_The problem_
According to the passage on the 100 Day Challenge, on which day of the week did the 100th day of Season 1 fall?

_Exercise passage_
________
If all of this intrigues you, you can pick up Alyson‘s book. WELL WORTH the investment in yourself and your art.

 

 

 

 

 

100 Day Challenge – Season 1

Monday was the 100th day of Season 1 in the Cocreating Our Reality Challenge to practice the Law of Attraction and Abundance and bring more into your life. It has been a pretty amazing 100 days. I wasn’t sure what to expect, but I have been more than converted to positive thinking and goal-setting for what we would like to attract into our lives.

I started by setting some goals. I really gave some thought to these, as I tend to blow off this part of an exercise. What I have realized as these 100 days went by is that I dreamed too small. I am now thinking about a new set of goals for these next 100 days and Season 2, and I want to think bigger – I WILL think bigger.

The goals for the first season:

Order storage and redesign the apartment for better creativity and “flowing” work space; well, I redesigned the studio and spent money to buy better storage. The difference is amazing – more productivity, better sense of energy flow through the space, everything has its place, and I am more productive. In fact, I have an organized marketing notebook that seems to be working to guide me through what I want to accomplish.

Break 200 pounds by August 8; hasn’t happened. I have spent more time working on being positive about my body image and what I really want to accomplish with this goal. I am trying to be positive. I have spent over half my life overweight, and I am not expecting miracles, but I know healthwise this has to happen. So I need to get rid of the negativity in that last sentence and expect miracles. I KNOW I can do this.

Dream/think regularly about money coming to me; this took a while for me to work on. I am not used to thinking about money coming to me all the time. Usually it’s about how I need to have enough money to pay the bills. This is a major mental change. And there is money in the bank, the bills are paid, and two trips are planned. That Law of Abundance check only took one month for me to see how it works. I am hooked on those checks. I also am learning to recognize when my thinking is somewhat pessimistic about money, and I am trying to change that vibration.

Set up tutoring goals; I updated my Linked In profile to reflect the tutoring, and I have had business cards made, as well as asked for some recommendations for my skills from Linked In. I have been putting off a brochure, primarily because school is just now starting. I have realized that I am not at all enthused about either substitute teaching or even tutoring because it would take away from my time on my other pursuits. Definitely no subbing in the future for me, but I need to rethink the tutoring.
________
_Given data_
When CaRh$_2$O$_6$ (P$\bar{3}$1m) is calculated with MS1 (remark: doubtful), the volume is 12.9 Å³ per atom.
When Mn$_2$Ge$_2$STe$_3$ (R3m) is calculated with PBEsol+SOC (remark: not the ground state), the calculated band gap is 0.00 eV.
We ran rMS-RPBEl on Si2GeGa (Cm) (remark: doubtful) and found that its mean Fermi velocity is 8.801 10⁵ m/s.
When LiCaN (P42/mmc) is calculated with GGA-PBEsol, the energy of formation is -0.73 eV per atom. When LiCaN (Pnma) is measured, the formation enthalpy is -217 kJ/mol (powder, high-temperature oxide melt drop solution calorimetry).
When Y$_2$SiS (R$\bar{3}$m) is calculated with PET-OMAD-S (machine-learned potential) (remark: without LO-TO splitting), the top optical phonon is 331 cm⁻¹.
________
_Response_
Monday